At Dob utca 60, György Lengyel operates one of the oldest men's tailors in the district and next door, Ferenc Kádár's decorative leather workshop is virtually a museum piece.
At the corner of Dob utca and Erzsébet körút, a plaque reveals how in the Kör coffee house, now a fast food pizza and hot-dog büfé, Kálmán Teszársz started the socialist teachers' union which in 1918 became the national teachers' union.
Poet Mór Jókai also lived in this house from 1899 to the day he died, May 5 1904. The elegant spiky tower and weather vane that decorate this literary home is rather overlooked amongst the bustle of the ‘Nagy körút’.
Crossing the main boulevard, we pass the Örökmozgó cinema and from here on, according to Róbert Fröhlich, the character of the street changes, “This is not the real Dob utca, the real heart lies between the little and large boulevards. It is like comparing the two halves of Váci utca, only one is real”.
However, the first stretch maintains the mood with small craftsmen's' workshops, offering tailoring, a gargoyle-laden goldsmith and little watch repair shops.
On the left are two rather dodgy-looking bars, at Dob utca 70 the one-room cramped Talléros bar where five stools all face away from the door and stare at the shelves of pálinka. Further along, but also sharing number 70 is the Postakürt étterem, from where a stream of bleary-eyed customers totter out into the bright mid-day sunshine.
Over the road, an eye-catching group of István I and historical figures guard the entrance to the giant post office on the corner of Hársfa utca.
Gábor Boda's statues bearing more than a passing resemblance to mustachioed Aztec warriors. Next door, a philatelist's dream, since Magyar Posta produces the most beautiful stamps in the world, can be found at the Stamp Museum.
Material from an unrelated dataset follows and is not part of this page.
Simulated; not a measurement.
{"step": "Ru(C2H5)Cp(CO)2* + O* → Ru(cyclo[CCHCHCHCH])(C2H5)(CO)2* + OH*", "abbreviations": {"Cp": "cyclopentadienyl, C5H5"}, "face": "Ru(0001)", "about": "Part of a network of reactions for the thermal atomic layer deposition of Ru on itself. The slab was cut from the crystal at rev-vdW-DF2's lattice (a = 2.711, c = 4.276 Å), and is 6.4 Å thick, with its lowest 50% of atoms held. In rev-vdW-DF2's tests of this slab with Cl, CO and an adatom, a finer k-mesh than the energies' moved an energy of adsorption by up to 0.01 eV (0.5%), a wider cell (where the site was the same) by 0.01 eV (0.6%), and more held layers by 0.07 eV (3.3%), where the percentages are of those energies' mean size.", "method": "Plane-wave PAW DFT in our DFT code. rev-vdW-DF2 made the structures and vibrations, from starts that learned potentials proposed, and r²SCAN+rVV10, optB88-vdW and RPBE are single points on those structures. optB88-vdW is close kin to rev-vdW-DF2, so their agreement shows little, and RPBE has no dispersion, so it binds large fragments too weakly. A star marks what is adsorbed. Each fragment is alone in its cell on a clean face, where a film that grows is crowded and rough. Energies are electronic, with no zero-point energy unless they say so. The slab is Ru100, with its lowest 50 atoms held, in a cell of 1.59 nm² by 25 Å, with a dipole correction. Its k-mesh is 2×2 shifted for structures and 3×3 shifted for energies, which are extrapolated from a Gaussian smearing of 0.2 eV. Each energy had a search for lower electronic states. rev-vdW-DF2's also tested for a magnet, and the other methods have spin only where it found one. Reactants and products are each at their lowest found, and apart, from runs that aren't among those timed here. For a metal complex that any cycle doses, a whole silane, H2, O2, O3 and N2O, that is only among the forms in which it lands from the gas. Atoms count as bonded within 1.22 times the sum of their covalent radii plus 0.1 Å, and hollows of different stacking aren't told apart.", "search": "The learned potential PET-MAD began 18 scans and 40 guesses with the bonds half made, and refined the lowest, which it also tried at 24 other places. Another learned potential climbed from 32 copies of the lowest tops. DFT tried 4 of the lowest paths, and a lower one may exist. Moves between sites and conformers are taken to be faster than the step. One calculator jumped between all these structures, which is the likely cause of any warning on its trajectory's energy.", "known_errors": ["Against 15 barriers of small molecules on Ru, Rh, Ir and NiAl, derived from measurements (three are those of functionals that match molecular beams, one of them RPBE), the mean absolute error was 0.41 eV (46% of the mean size) in rev-vdW-DF2, 0.50 (55%) in r²SCAN+rVV10, 0.35 (39%) in optB88-vdW and 0.16 (18%) in RPBE. On average rev-vdW-DF2 put the 7 from the gas 0.56 eV (77%) too low, the 5 splittings on the surface 0.29 eV (31%) too low and the 3 recombinations 0.28 eV (22%) too high. In rev-vdW-DF2, 29 differences between them of over 0.2 eV (0.87 on average) were 58% off, and 86% had the right sign. So rev-vdW-DF2 missed our pass mark (0.2 eV and 25%, with differences under 50% off and 85% right in sign). RPBE met it. Trends between faces are barely tested. No measured case had a halogen, a precursor or a large ligand, or was on Mo or a silicide.", "In all 26 whole reactions that were checked against tabulated enthalpies (of metal halides, carbonyls and RuO₄), all four methods put the way from the gaseous precursor to the film too far uphill, by a mean 1.6 to 1.9 eV a molecule (47% to 57% of the mean size). Their spread doesn't show this error, and how it's shared among the steps is unknown.", "A random 162 steps were searched again on PET-MAD alone, about three times as hard and from another seed. In rev-vdW-DF2 its top was over 0.1 eV lower (about 14% of a typical barrier) in 24, and that much higher in 11. Only 10 of the lower ones were converged saddles that lead to the products, and those were at most 0.5 eV lower.", "As a test of the program alone, VASP made r²SCAN+rVV10 single points on the same structures for 83 steps of smaller fragments without spin. Its barriers differed from our DFT code's by a mean 0.003 eV (0.5% of their mean size), and by at most 0.01."], "outcome": "The top is a saddle that was converged on DFT's forces, with a negative curvature along its mode. DFT relaxations from its two sides gave the structures before and after it.", "top_above_the_reactants_eV": {"rev-vdW-DF2": 1.16, "r²SCAN+rVV10": 1.24, "optB88-vdW": 1.21, "RPBE": 1.38, "range": "0.22 eV, 18% of their mean size (0.08 eV without RPBE)"}, "reaction_energy_eV": {"rev-vdW-DF2": -0.89, "r²SCAN+rVV10": -0.94, "optB88-vdW": -0.75, "RPBE": -0.46, "range": "0.48 eV, 63% of their mean size (0.19 eV without RPBE)", "signs": "agree"}, "rates": {"about": "By transition-state theory, at kT/h over the highest in free energy of the top and the two sides, with no tunnelling, diffusion or count of equivalent paths. Where two fragments meet, a constant is per site, and is to be multiplied by both coverages. The adsorbate's atoms vibrate harmonically on a rigid slab, with imaginary modes and those under 50 cm⁻¹ raised to that, which understates the entropy of what is loosely bound.", "°C": [200, 300, 400], "forward": {"rev-vdW-DF2_zero_point_change_to_the_top_eV": -0.19, "rev-vdW-DF2_prefactor_over_the_top_at_300_°C_per_s": "3.1e+12", "log10_rate_constant_per_s": {"rev-vdW-DF2": [2.0, 3.9, 5.3], "r²SCAN+rVV10": [1.2, 3.2, 4.7], "optB88-vdW": [1.5, 3.5, 4.9], "RPBE": [-0.4, 2.0, 3.6], "range": [2.4, 1.9, 1.7], "range_without_RPBE": [0.8, 0.7, 0.6]}}, "backward": {"rev-vdW-DF2_zero_point_change_to_the_top_eV": -0.04, "rev-vdW-DF2_prefactor_over_the_top_at_300_°C_per_s": "3.1e+12", "log10_rate_constant_per_s": {"rev-vdW-DF2": [-8.9, -5.2, -2.6], "r²SCAN+rVV10": [-10.3, -6.3, -3.5], "optB88-vdW": [-8.0, -4.4, -1.9], "RPBE": [-6.7, -3.4, -1.0], "range": [3.6, 2.9, 2.5], "range_without_RPBE": [2.3, 1.9, 1.6]}}}, "in_rev-vdW-DF2": {"apart": {"Ru(C2H5)Cp(CO)2*": "Ru to 3 Ru; C to 3 Ru (×2); O to 1 Ru (×2)", "O*": "O to 3 Ru", "Ru(cyclo[CCHCHCHCH])(C2H5)(CO)2*": "Ru to 3 Ru; C to 1 Ru (×5); C to 3 Ru", "OH*": "O to 3 Ru"}, "along_the_path": {"before": {"eV_against_the_top_on_the_structures_mesh": -1.08, "parting_C17–H18_Å": 1.09, "forming_H18–O23_Å": 2.46, "bonded": "Ru to 2 Ru; C to 2 Ru; O to 1 Ru (×2); C to 3 Ru; O to 3 Ru"}, "top": {"eV_against_the_top_on_the_structures_mesh": 0.0, "parting_C17–H18_Å": 1.41, "forming_H18–O23_Å": 1.25, "bonded": "Ru to 3 Ru; C to 1 Ru; H to 1 Ru; C to 2 Ru; O to 1 Ru (×2); C to 3 Ru; O to 3 Ru"}, "after": {"eV_against_the_top_on_the_structures_mesh": -0.87, "parting_C17–H18_Å": 3.9, "forming_H18–O23_Å": 0.97, "bonded": "Ru to 3 Ru; C to 1 Ru; C to 2 Ru; O to 1 Ru (×2); C to 3 Ru; O to 3 Ru"}}, "at_the_top": {"bonds_to_the_slab_Å": {"Ru1–Ru(s)": [2.64, 2.8, 2.98], "C17–Ru(s)": [2.24], "H18–Ru(s)": [1.96], "C19–Ru(s)": [2.01, 2.45], "O20–Ru(s)": [2.27], "C21–Ru(s)": [2.08, 2.11, 2.47], "O22–Ru(s)": [2.18], "O23–Ru(s)": [2.03, 2.04, 2.25]}, "own_bonds_Å": {"Ru1–C2": 2.2, "C2–C5": 1.52, "Ru1–C9": 2.28, "Ru1–C11": 2.24, "C9–C11": 1.42, "Ru1–C13": 2.25, "C11–C13": 1.44, "Ru1–C15": 2.33, "C13–C15": 1.42, "Ru1–C17": 2.37, "C9–C17": 1.45, "C15–C17": 1.45, "Ru1–C19": 2.02, "C19–O20": 1.23, "Ru1–C21": 2.14, "C21–O22": 1.28, "H18–O23": 1.25}, "bader_charge_e": -1.65, "bader_charges_e": {"Ru1": 0.67, "C2": -0.12, "C5": 0.03, "C9": -0.09, "C11": -0.09, "C13": -0.1, "C15": -0.1, "C17": -0.33, "C19": 0.52, "O20": -1.1, "C21": 0.34, "O22": -1.05, "O23": -0.95}, "work_function_eV": {"clean": 5.29, "with_it": 4.58}, "d_band_centre_of_the_bonded_atoms_when_clean_eV": -1.46, "largest_move_of_a_slab_atom_Å": 0.14, "wavenumbers_cm-1": "1347i 66 75 83 101 125 145 155 173 175 184 208 242 258 266 274 284 298 301 339 347 363 373 388 411 444 484 494 550 568 576 693 798 811 820 829 871 900 929 946 980 994 1009 1029 1042 1097 1150 1170 1218 1256 1263 1269 1346 1358 1379 1390 1423 1438 1447 1493 2916 2949 2975 2998 3019 3084 3115 3144 3156", "structure_Å": "Ru1 0.00 0.00 2.31; C2 -0.71 1.70 3.52; H3 -1.69 1.37 3.89; H4 -0.87 2.51 2.80; C5 0.20 2.14 4.65; H6 1.21 2.40 4.30; H7 -0.22 3.04 5.12; H8 0.30 1.39 5.44; C9 -0.72 -2.01 3.13; H10 -1.74 -2.34 2.95; C11 -0.30 -1.17 4.19; H12 -0.93 -0.80 4.99; C13 1.11 -0.93 4.03; H14 1.74 -0.34 4.69; C15 1.54 -1.65 2.88; H16 2.57 -1.70 2.53; C17 0.42 -2.33 2.28; H18 0.45 -3.70 1.94; C19 1.44 1.31 1.77; O20 2.53 1.68 2.22; C21 -1.97 0.28 1.51; O22 -3.01 -0.21 2.06; O23 0.40 -4.82 1.39; Ru(s) 1.73 -0.70 -0.01; Ru(s) 0.39 1.68 0.10; Ru(s) -0.94 -0.71 -0.05; Ru(s) 0.39 -2.96 0.12; Ru(s) 3.14 1.69 0.04; Ru(s) -3.71 -0.68 0.05; Ru(s) -2.29 1.73 0.06; Ru(s) -1.04 -5.42 0.07; Ru(s) 1.82 -5.43 0.07"}}, "notes": ["Whatever has over nine atoms other than H is in a wider cell than the rest. Each energy is taken against its own cell's clean slab."], "doubts": ["Some of these results are doubtful; see the notes after them."], "notes_on_the_results": {"doubts": ["Ru(cyclo[CCHCHCHCH])(C2H5)(CO)2* has a ligand that touches its Ru only by another atom than the usual C, which is 2.70 Å away."]}, "run_times": ["a search for a fragment's poses with the learned potential PET-MAD (122 atoms): 853 s on 16 vCPUs (AMD EPYC).", "a search for a step's saddles with the learned potential PET-MAD (123 atoms): 956 s on 16 vCPUs (AMD EPYC).", "rev-vdW-DF2 search for a saddle and its ends in our DFT code, with the learned potential PET-MAD choosing the steps, 2 runs (123 atoms): 1,301 to 3,213 s each on 16 vCPUs (AMD EPYC).", "rev-vdW-DF2 relaxation of a slab in our DFT code (100 atoms): 82 s on 16 vCPUs (AMD EPYC).", "rev-vdW-DF2 single point on a slab in our DFT code, with a search for lower electronic states, 3 runs (100 to 123 atoms): 47 to 1,053 s each on 16 vCPUs (AMD EPYC).", "r²SCAN+rVV10 single point on a slab in our DFT code, with a search for lower electronic states, 2 runs (100 to 123 atoms): 266 to 502 s each on 16 vCPUs (AMD EPYC).", "optB88-vdW single point on a slab in our DFT code, with a search for lower electronic states, 2 runs (100 to 123 atoms): 78 to 144 s each on 16 vCPUs (AMD EPYC).", "RPBE single point on a slab in our DFT code, with a search for lower electronic states, 2 runs (100 to 123 atoms): 54 to 128 s each on 16 vCPUs (AMD EPYC).", "searches for saddles and their ends with a learned potential, and not DFT (123 atoms): 18 s on one shared H100.", "rev-vdW-DF2 force constants of an adsorbate by finite differences in our DFT code, 4 runs (123 atoms): 1,488 to 1,672 s each on 16 vCPUs (AMD EPYC)."]}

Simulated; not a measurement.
{"material": "amorphous La₀.₆Al₀.₄O₀.₉₁N₀.₃₉ on 4H-SiC", "family": "amorphous insulators on GaN and silicon carbide", "design": {"channel": "4H-SiC", "host": "La", "guest": "Al", "share": 0.4, "nitrogen": 0.3}, "what": "one periodic stack of amorphous La₀.₆Al₀.₄O₀.₉₁N₀.₃₉ and 4H-SiC(0001), with two interfaces", "formula": "Al18La27C120H24N21O48Si120", "method": "Quenched from the melt with the learned potential PET-MAD, and partly relaxed in r²SCAN with the channel's inner planes held. The barriers use this stack's line-up, HSE06 edges for the channel, and dielectric-dependent PBE0 edges for the vibrating glass. The channel is two mirrored halves, whose backs are capped with hydrogen and face each other across a gap.", "check_against_measurements": {"summary": "Barriers for holes were compared with 18 photoemission values from three groups, mostly of simple oxides on GaN. A change of insulator within one group's values was 0.63 eV off, against 1.03 eV for predicting no change, but among the metal oxides alone it was hardly better than predicting no change. Barriers for electrons failed the same check (1.6 eV off, no better than no change), and oxynitrides, the interface's own dipole and the other properties are unchecked.", "properties": {"barrier for holes": {"bar": "missed, with an error in a change of 0.63 eV, where 0.5 was allowed and predicting no change gives 1.03", "least_change_taken_as_resolved": "0.65 eV"}}, "failed": {"barrier for electrons": "an error in a change of 1.63 eV, against a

The Transport, Communications and Water Ministry building, an ugly concrete and glass mess takes up space next door, before you reach the much more eye-pleasing junior school at Dob utca 83.
The Art Nouveau building has a very colorful turn-of-the-century mosaic frieze by Ármin Hegedus showing children learning and frolicking.
Over the road, at Dob utca 80, the chemist's has original furnishings, including beautiful lamps.
Along this stretch, it is worth risking the wrath of a thousand néni's to peer inside a few doorways and see the hidden life of Pest, continuing in beautiful sunlit, leafy courtyards.
Children play football, harassed housewives beat carpets over specially-designed wooden racks and grannies watch the action from balconies high above. Dob utca 82 courtyard is particularly attractive.
As Dob utca progresses, it crosses Vörösmarty utca, Izabella utca and Rózsa utca, all streets which also cross the grand Andrássy út.
We are now running parallel with the elegant nobleman's street, however downtrodden Dob utca with all its dirt and dust seems to represent the real Pest much more pungently.
Looking left down Rózsa utca you can even see all the way to the hills of Óbuda. Hármashatárhegy appears as a distant mirage, shimmering in the heat and the dusty town centre and countryside are inextricably linked.
Eri néni's non-stop supermarket is at Dob utca 100. "The social level is the same the whole length of Dob utca. I had a non-stop at number 61 and the customers were just the same," she claims, after working here for a year and a half.
But, passing the Hearing Aid repair shop at Dob utca 85, life gets distinctly calmer.
The Erzsébet district Gypsy minority local government offices are located in a quiet courtyard at number 107.
Dob utca finally comes to an abrupt end when it meets Rottenbiller utca running at right angles.
On the left is Holmi Design and on the right, the central laboratories, botanical and zoological departments of the Veterinary University, and in just under a mile, we have completed a journey through Pest's history, culture and cuisine.